··· TEXT SHOWN

Metadata-Version: 2.1
Name: opendatablend
Version: 1.2.2
Summary: The fastest way to get data from the Open Data Blend Dataset API
Home-page: https://github.com/opendatablend/opendatablend-py
Author: Open Data Blend
Author-email: info@opendatablend.io
Project-URL: Bug Tracker, https://github.com/opendatablend/opendatablend-py/issues
Classifier: Programming Language :: Python :: 3
Classifier: License :: OSI Approved :: MIT License
Classifier: Operating System :: OS Independent
Requires-Python: >=3.7
Description-Content-Type: text/markdown
License-File: LICENSE

![alt text](https://raw.githubusercontent.com/opendatablend/opendatablend-py/master/images/odblogo.png "Open Data Blend")

# Open Data Blend for Python

Open Data Blend for Python is the fastest way to get data from the Open Data Blend Dataset API. It is a lightweight, easy-to-use extract and load (EL) tool.

······

ABOUT THIS TASK: According to the opendatablend package metadata, which versions of Python does the package require?

··· RECORDS SUPPLIED

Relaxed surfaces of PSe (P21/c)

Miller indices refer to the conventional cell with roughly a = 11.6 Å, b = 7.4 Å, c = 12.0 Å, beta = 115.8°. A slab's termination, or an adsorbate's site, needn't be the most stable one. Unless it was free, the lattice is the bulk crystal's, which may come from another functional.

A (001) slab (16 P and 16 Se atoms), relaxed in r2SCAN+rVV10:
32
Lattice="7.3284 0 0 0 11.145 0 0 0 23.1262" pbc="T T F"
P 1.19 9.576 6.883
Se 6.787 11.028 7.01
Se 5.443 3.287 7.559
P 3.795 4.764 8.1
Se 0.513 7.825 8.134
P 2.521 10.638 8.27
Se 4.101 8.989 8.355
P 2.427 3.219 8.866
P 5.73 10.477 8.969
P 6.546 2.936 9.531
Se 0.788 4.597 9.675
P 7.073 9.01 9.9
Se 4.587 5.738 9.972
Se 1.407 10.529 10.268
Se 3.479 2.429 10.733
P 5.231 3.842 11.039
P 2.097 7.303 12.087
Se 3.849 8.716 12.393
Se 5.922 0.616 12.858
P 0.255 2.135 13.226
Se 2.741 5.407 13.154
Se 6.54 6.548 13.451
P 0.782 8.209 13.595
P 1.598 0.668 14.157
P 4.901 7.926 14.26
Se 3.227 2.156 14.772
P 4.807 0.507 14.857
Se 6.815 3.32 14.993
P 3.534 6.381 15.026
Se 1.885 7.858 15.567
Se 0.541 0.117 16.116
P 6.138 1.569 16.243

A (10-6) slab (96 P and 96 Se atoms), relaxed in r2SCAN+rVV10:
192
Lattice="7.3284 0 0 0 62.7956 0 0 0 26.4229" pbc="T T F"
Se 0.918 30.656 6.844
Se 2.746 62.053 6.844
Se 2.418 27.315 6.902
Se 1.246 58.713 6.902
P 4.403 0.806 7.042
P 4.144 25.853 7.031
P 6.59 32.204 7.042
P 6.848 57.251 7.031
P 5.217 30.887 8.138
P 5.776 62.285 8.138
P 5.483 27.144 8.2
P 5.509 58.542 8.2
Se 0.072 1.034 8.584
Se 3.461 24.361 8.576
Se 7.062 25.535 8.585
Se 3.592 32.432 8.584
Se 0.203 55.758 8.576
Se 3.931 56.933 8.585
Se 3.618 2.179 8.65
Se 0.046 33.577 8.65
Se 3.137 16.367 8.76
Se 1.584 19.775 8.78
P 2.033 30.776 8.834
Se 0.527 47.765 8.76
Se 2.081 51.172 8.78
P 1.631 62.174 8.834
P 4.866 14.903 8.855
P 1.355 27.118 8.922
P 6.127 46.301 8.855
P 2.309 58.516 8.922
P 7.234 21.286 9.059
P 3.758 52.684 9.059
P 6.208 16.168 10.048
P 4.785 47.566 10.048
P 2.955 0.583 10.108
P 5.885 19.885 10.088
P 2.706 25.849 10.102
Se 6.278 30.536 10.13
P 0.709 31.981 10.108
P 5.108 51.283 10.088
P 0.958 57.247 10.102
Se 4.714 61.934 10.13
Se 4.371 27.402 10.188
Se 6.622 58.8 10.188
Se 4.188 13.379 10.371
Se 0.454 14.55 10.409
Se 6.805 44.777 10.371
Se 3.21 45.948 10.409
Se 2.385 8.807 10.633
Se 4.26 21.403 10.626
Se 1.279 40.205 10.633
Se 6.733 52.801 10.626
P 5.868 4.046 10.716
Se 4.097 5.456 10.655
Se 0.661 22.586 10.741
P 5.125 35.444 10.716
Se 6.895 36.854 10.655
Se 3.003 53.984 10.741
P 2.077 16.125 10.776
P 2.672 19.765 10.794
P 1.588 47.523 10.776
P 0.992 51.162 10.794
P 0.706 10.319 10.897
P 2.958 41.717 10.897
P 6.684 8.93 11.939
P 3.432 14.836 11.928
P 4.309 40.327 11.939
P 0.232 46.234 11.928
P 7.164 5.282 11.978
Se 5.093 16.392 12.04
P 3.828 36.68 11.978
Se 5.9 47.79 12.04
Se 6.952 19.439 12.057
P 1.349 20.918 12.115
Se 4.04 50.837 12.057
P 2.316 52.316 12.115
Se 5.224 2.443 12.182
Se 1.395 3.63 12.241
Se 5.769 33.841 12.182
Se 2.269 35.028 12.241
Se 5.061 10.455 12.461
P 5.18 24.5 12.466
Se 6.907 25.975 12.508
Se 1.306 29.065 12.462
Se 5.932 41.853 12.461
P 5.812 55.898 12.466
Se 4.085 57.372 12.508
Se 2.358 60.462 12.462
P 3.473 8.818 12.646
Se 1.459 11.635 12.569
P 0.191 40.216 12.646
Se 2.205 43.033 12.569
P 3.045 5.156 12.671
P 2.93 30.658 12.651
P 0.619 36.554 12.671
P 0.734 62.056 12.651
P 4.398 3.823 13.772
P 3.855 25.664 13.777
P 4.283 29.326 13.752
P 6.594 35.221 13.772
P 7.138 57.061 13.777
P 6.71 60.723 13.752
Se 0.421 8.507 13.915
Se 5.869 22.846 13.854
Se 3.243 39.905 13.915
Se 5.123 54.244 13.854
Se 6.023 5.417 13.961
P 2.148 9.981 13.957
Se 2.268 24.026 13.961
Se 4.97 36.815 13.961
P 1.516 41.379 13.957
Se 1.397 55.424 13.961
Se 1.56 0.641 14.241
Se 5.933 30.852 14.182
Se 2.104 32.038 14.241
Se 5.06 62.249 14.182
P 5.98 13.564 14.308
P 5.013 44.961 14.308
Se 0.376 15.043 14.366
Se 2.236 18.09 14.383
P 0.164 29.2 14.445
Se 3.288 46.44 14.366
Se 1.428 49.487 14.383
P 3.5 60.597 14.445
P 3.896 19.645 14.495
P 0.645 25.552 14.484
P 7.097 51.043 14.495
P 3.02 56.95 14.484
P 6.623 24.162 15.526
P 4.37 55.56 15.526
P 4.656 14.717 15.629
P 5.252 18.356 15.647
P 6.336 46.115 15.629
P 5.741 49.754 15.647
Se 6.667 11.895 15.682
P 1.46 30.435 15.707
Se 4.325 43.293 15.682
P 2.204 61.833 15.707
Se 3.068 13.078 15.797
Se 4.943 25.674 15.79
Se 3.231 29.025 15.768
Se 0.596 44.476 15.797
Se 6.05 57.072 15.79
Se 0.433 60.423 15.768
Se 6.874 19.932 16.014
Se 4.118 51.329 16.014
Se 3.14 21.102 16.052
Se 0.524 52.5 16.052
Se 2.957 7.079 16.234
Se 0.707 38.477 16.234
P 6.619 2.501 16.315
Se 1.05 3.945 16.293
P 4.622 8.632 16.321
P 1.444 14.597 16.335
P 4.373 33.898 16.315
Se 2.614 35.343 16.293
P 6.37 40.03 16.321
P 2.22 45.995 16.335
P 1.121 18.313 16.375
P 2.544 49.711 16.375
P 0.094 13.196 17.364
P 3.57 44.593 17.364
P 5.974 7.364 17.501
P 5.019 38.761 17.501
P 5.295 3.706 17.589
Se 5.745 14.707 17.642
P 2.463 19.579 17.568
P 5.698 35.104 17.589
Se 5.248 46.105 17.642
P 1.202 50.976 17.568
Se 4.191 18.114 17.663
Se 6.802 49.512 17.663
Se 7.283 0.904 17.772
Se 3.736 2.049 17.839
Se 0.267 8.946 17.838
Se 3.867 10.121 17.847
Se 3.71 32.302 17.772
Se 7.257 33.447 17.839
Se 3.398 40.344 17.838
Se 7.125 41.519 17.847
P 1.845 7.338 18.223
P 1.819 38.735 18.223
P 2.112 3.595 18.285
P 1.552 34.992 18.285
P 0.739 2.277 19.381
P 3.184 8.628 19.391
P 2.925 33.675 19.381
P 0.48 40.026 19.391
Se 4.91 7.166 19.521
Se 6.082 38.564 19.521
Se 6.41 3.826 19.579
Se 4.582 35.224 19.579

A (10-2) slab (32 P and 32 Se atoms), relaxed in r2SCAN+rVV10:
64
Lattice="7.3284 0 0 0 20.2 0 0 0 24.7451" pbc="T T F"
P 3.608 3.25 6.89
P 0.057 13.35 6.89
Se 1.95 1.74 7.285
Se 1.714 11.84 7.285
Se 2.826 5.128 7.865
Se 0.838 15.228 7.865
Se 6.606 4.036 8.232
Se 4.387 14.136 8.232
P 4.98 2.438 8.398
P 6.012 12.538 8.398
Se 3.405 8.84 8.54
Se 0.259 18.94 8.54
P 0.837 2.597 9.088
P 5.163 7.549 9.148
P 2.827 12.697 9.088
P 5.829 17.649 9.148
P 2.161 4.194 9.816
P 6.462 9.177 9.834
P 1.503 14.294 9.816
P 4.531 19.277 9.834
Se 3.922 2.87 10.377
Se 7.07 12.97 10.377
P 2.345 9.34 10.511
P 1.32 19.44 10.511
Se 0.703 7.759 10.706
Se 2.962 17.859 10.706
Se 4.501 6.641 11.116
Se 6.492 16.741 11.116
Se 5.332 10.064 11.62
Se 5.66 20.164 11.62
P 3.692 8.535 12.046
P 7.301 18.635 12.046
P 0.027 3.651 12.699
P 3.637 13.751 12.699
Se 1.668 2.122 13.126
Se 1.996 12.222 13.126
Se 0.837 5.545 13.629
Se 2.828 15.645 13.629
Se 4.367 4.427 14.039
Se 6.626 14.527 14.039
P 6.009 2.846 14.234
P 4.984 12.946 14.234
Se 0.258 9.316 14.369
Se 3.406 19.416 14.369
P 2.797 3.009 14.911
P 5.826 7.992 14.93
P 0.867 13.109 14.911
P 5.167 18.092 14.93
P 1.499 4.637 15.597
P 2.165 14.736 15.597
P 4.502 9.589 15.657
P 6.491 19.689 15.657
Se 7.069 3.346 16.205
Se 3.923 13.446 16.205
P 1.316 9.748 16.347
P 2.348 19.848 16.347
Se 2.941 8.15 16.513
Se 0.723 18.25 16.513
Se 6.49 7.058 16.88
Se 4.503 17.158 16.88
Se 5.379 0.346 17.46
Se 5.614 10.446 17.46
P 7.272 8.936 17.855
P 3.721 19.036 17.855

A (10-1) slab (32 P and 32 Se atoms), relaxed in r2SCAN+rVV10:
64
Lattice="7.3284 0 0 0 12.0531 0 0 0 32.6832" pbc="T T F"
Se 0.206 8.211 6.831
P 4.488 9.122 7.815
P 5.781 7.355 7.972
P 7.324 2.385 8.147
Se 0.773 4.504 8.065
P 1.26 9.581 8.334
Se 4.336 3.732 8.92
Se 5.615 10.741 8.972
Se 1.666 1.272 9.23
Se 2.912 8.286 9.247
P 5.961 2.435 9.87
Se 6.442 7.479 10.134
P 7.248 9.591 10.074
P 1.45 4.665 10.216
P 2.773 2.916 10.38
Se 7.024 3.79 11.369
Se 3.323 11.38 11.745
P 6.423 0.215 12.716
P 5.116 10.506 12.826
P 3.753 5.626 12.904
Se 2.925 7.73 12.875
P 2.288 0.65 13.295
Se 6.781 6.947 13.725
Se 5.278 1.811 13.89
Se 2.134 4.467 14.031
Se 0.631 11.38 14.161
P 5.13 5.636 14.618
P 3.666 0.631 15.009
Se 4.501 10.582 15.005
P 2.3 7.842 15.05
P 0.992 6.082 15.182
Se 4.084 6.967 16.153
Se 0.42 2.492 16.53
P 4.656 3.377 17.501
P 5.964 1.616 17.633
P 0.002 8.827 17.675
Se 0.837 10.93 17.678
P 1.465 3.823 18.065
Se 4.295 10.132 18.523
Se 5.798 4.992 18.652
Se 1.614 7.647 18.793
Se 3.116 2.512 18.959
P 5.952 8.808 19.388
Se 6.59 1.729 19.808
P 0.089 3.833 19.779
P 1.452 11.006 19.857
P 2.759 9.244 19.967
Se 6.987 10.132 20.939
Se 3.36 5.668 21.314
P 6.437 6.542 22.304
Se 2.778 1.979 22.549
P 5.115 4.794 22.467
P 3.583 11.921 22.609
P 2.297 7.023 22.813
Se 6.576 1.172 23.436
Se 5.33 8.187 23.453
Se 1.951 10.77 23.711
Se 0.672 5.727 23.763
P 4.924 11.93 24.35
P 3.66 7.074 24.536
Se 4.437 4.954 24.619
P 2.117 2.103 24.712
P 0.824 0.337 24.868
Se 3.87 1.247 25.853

······
··· RECORDS SUPPLIED

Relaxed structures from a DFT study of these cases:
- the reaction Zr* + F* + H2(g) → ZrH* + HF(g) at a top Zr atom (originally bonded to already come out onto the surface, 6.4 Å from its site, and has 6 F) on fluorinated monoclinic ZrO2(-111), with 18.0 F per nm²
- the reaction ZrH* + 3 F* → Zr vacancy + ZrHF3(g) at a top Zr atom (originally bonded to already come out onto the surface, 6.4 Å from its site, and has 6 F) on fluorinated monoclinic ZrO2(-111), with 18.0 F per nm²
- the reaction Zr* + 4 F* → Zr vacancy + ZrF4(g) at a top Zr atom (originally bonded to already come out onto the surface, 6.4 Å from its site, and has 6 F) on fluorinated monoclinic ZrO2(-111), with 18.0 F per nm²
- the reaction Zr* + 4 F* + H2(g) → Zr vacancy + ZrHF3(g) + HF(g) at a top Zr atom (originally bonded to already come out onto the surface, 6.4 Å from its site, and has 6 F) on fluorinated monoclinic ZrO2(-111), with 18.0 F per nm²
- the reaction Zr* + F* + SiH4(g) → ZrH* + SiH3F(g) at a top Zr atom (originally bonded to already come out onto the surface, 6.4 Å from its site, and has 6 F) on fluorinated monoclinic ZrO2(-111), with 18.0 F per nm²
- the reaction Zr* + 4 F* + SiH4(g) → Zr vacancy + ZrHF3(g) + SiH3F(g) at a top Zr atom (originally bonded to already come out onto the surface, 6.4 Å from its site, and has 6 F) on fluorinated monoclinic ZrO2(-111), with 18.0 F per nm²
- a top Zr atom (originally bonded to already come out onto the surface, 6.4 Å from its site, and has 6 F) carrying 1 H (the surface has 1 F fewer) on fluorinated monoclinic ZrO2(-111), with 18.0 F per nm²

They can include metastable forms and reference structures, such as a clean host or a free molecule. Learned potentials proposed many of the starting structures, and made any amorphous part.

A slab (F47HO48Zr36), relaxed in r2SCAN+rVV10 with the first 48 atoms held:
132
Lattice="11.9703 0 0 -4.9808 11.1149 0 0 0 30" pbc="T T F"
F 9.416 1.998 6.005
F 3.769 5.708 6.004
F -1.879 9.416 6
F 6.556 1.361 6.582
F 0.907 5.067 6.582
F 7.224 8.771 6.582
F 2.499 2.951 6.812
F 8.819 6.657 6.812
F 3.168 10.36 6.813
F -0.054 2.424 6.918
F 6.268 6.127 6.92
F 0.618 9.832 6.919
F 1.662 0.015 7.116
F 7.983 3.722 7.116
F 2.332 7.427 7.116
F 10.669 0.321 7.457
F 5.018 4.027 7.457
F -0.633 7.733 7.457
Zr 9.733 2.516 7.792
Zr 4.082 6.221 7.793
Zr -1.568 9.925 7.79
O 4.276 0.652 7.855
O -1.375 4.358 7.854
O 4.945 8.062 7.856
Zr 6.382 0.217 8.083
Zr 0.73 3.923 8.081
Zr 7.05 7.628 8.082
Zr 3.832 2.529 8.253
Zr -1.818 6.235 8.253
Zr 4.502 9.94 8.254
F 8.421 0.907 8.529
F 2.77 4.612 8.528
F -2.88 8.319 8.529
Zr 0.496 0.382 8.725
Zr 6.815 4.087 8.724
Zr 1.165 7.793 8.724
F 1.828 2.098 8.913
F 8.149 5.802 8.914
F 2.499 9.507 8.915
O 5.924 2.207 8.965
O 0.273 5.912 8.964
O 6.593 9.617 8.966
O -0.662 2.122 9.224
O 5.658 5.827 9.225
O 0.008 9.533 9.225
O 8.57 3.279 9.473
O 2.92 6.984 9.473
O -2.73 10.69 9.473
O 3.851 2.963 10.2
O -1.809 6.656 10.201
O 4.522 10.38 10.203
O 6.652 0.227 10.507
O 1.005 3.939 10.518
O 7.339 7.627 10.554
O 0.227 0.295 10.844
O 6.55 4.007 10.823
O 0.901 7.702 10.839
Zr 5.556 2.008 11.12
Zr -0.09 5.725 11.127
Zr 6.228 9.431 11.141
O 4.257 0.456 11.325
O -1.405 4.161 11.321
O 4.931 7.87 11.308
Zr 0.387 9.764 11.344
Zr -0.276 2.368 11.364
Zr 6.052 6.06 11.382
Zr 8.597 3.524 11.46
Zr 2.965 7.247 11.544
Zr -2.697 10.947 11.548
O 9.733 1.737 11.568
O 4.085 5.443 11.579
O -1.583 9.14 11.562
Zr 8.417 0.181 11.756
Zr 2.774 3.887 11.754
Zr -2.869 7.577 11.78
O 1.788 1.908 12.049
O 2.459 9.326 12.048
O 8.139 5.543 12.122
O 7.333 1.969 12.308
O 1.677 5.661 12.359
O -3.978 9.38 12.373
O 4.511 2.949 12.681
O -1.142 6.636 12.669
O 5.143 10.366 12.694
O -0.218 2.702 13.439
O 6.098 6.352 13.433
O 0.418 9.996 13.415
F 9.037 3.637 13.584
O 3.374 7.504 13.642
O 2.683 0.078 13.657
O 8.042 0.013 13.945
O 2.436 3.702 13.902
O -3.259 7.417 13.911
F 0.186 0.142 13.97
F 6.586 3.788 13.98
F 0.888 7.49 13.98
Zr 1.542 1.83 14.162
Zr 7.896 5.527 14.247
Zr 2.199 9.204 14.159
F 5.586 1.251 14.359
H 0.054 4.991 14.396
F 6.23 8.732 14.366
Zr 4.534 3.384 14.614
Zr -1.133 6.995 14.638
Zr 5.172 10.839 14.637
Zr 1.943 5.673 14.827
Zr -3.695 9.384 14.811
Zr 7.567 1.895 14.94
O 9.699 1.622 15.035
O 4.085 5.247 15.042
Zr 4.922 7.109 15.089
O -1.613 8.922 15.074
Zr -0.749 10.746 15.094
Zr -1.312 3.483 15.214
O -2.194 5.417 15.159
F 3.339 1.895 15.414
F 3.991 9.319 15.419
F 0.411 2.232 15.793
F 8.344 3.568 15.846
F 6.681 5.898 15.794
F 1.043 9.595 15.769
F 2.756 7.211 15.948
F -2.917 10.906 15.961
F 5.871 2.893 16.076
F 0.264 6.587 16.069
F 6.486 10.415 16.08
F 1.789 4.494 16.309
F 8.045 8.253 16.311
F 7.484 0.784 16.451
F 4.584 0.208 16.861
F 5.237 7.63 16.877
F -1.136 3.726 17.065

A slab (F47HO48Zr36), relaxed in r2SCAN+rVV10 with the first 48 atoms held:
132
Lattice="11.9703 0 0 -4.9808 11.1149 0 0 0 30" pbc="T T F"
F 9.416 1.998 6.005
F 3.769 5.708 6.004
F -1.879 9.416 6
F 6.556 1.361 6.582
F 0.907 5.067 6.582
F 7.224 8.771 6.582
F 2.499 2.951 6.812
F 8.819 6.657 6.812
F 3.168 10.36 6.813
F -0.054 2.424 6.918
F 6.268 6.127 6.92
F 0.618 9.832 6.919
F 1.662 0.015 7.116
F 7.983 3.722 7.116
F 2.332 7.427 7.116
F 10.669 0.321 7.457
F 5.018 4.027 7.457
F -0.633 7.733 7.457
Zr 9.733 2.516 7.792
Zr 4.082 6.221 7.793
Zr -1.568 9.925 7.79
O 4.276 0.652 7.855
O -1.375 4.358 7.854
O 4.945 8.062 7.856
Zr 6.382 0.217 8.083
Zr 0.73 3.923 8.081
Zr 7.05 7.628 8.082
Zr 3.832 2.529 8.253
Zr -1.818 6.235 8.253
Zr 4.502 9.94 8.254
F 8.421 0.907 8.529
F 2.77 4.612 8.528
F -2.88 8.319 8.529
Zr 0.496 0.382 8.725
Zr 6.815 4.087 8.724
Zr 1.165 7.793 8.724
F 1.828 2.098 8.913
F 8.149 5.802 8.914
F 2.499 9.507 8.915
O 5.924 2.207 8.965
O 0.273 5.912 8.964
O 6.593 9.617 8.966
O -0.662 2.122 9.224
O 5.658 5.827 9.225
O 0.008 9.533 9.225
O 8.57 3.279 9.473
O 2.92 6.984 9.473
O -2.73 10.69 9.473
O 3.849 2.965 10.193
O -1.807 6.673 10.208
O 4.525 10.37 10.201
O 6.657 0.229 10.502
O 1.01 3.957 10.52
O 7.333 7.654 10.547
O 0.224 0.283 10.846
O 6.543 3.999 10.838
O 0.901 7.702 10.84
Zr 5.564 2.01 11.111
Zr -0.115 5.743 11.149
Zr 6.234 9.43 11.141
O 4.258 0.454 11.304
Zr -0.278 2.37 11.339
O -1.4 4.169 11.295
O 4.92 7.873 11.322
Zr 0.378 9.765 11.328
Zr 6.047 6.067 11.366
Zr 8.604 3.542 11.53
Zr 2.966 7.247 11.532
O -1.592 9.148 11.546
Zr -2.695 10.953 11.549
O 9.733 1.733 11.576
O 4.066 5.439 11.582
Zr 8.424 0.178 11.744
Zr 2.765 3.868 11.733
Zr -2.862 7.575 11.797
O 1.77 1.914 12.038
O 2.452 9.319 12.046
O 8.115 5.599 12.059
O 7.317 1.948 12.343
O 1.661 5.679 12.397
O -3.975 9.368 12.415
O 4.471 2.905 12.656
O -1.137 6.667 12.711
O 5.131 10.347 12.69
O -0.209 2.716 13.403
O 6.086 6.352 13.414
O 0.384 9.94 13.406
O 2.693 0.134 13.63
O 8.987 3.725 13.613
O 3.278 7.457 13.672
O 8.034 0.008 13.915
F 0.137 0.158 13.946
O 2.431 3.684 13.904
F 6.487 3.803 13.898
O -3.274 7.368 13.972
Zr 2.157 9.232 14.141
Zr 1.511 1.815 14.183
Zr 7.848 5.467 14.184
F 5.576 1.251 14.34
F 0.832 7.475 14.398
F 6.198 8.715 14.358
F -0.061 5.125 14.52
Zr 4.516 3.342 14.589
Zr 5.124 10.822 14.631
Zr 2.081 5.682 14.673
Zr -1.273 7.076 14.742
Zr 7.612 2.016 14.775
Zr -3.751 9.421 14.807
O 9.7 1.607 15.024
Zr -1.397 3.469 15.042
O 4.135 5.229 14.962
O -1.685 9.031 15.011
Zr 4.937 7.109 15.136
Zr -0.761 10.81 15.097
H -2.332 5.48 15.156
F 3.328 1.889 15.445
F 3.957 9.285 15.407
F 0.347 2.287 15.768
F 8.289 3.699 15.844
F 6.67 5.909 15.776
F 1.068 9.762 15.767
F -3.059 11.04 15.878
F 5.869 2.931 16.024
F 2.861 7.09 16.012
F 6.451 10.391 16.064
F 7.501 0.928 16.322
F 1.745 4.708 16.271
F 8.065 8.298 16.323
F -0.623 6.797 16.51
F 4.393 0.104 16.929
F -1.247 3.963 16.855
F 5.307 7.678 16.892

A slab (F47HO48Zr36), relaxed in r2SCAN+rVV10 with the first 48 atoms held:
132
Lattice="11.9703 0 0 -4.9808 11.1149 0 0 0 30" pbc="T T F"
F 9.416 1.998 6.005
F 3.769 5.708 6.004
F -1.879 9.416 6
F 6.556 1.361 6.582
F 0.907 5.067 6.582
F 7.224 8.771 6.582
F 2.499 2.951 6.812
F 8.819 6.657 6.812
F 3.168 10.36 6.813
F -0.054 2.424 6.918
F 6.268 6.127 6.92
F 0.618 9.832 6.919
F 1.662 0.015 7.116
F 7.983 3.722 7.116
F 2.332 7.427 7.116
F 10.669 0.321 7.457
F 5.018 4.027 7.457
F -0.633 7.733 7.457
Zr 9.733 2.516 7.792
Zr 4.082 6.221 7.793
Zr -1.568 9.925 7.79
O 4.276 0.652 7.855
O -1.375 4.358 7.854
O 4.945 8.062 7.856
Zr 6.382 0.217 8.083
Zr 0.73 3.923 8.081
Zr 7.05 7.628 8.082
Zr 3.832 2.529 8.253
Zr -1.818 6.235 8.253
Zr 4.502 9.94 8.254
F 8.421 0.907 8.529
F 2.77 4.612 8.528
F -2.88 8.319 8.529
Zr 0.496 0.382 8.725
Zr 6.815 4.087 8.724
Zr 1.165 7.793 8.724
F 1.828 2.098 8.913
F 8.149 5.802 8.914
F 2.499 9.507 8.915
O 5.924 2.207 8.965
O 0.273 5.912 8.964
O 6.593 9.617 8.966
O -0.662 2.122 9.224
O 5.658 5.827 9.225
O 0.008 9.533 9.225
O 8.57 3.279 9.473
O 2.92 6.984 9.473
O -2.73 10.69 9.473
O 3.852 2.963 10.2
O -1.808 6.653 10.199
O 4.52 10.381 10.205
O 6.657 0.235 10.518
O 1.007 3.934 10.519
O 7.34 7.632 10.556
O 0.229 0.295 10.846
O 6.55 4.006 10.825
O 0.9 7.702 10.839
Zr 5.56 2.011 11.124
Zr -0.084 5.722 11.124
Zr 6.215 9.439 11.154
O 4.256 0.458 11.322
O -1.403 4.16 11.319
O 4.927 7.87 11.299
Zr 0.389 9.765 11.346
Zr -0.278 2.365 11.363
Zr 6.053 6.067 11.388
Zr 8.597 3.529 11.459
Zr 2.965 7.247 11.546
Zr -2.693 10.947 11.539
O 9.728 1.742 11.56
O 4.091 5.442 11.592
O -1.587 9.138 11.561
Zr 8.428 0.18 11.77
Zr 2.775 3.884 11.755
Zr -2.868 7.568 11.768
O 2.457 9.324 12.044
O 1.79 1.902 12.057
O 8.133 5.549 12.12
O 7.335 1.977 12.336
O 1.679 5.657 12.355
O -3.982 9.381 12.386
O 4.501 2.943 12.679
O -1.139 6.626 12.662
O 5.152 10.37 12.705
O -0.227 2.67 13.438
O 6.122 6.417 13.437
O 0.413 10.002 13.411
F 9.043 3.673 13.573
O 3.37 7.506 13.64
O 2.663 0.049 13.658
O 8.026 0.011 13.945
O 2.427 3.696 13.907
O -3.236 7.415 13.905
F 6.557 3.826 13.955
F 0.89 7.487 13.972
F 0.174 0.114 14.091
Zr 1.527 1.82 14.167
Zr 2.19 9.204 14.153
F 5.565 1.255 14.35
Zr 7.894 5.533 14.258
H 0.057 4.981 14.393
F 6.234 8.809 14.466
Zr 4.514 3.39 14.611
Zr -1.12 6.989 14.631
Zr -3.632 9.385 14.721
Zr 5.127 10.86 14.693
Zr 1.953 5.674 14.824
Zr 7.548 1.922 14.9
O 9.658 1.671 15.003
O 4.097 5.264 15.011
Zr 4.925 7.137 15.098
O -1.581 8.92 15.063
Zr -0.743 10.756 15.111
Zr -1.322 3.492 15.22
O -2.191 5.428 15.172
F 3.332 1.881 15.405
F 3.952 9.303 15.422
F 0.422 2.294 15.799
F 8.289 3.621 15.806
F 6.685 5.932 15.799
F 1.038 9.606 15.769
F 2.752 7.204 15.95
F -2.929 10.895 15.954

······

RESPONSE AREA: Python 3.7 or later (>=3.7).